> [Activity]:
Filter the entries for the string "phonon". Copy each line that has it.

Saved data entries

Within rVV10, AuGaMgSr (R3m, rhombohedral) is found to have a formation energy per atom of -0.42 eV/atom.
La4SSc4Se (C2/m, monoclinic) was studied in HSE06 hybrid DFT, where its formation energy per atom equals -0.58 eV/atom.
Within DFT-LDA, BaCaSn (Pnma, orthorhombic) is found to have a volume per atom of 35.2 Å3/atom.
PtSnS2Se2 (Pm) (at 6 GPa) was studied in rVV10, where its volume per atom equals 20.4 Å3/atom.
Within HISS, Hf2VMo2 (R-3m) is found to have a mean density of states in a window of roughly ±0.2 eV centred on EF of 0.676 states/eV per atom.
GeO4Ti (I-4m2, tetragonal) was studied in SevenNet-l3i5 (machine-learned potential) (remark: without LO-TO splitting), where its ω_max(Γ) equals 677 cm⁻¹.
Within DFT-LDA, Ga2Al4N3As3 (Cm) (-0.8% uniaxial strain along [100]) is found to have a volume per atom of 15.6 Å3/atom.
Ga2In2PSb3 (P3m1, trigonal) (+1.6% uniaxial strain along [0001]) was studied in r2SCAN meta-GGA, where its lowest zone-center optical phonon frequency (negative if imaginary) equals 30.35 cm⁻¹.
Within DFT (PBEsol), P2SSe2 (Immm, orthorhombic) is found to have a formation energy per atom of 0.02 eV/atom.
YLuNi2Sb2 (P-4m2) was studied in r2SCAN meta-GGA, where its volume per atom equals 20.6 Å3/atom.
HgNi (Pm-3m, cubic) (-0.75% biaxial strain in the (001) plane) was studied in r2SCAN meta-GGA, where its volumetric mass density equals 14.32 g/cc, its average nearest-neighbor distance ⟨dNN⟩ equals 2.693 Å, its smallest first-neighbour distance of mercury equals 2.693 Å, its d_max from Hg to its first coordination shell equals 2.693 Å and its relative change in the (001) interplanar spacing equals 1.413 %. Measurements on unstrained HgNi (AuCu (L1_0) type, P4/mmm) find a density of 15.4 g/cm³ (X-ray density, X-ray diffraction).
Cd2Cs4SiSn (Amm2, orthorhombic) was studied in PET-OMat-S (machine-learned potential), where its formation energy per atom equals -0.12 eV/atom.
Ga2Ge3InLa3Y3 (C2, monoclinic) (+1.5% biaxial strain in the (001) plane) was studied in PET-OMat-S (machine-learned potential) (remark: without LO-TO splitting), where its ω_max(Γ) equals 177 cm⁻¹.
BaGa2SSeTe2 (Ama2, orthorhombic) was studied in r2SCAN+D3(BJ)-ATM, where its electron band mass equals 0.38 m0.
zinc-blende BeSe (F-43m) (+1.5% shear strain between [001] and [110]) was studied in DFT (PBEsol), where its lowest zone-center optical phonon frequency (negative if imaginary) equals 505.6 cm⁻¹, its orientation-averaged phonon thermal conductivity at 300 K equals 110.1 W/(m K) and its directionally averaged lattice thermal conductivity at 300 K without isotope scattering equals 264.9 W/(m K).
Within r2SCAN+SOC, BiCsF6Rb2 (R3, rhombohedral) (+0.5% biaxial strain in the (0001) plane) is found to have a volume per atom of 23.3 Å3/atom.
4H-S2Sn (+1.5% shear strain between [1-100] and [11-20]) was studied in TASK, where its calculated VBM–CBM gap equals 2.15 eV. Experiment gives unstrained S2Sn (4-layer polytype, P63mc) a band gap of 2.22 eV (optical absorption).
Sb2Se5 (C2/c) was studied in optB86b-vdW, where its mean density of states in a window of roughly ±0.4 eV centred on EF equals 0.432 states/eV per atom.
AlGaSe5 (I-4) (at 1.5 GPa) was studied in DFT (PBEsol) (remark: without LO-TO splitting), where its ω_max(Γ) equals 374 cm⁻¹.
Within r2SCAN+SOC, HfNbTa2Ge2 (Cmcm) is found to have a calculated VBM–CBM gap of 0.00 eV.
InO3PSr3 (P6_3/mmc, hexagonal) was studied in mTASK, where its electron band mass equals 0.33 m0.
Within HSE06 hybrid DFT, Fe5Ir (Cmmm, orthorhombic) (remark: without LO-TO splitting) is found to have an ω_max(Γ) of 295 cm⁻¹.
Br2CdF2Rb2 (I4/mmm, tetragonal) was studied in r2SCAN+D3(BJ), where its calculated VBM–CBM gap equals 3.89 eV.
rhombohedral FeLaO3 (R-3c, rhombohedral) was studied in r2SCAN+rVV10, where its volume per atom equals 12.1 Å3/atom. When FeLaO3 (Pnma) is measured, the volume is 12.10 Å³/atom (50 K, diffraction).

> [Answer for this exercise]:
Ga2In2PSb3 (P3m1, trigonal) (+1.6% uniaxial strain along [0001]) was studied in r2SCAN meta-GGA, where its lowest zone-center optical phonon frequency (negative if imaginary) equals 30.35 cm⁻¹.
zinc-blende BeSe (F-43m) (+1.5% shear strain between [001] and [110]) was studied in DFT (PBEsol), where its lowest zone-center optical phonon frequency (negative if imaginary) equals 505.6 cm⁻¹, its orientation-averaged phonon thermal conductivity at 300 K equals 110.1 W/(m K) and its directionally averaged lattice thermal conductivity at 300 K without isotope scattering equals 264.9 W/(m K).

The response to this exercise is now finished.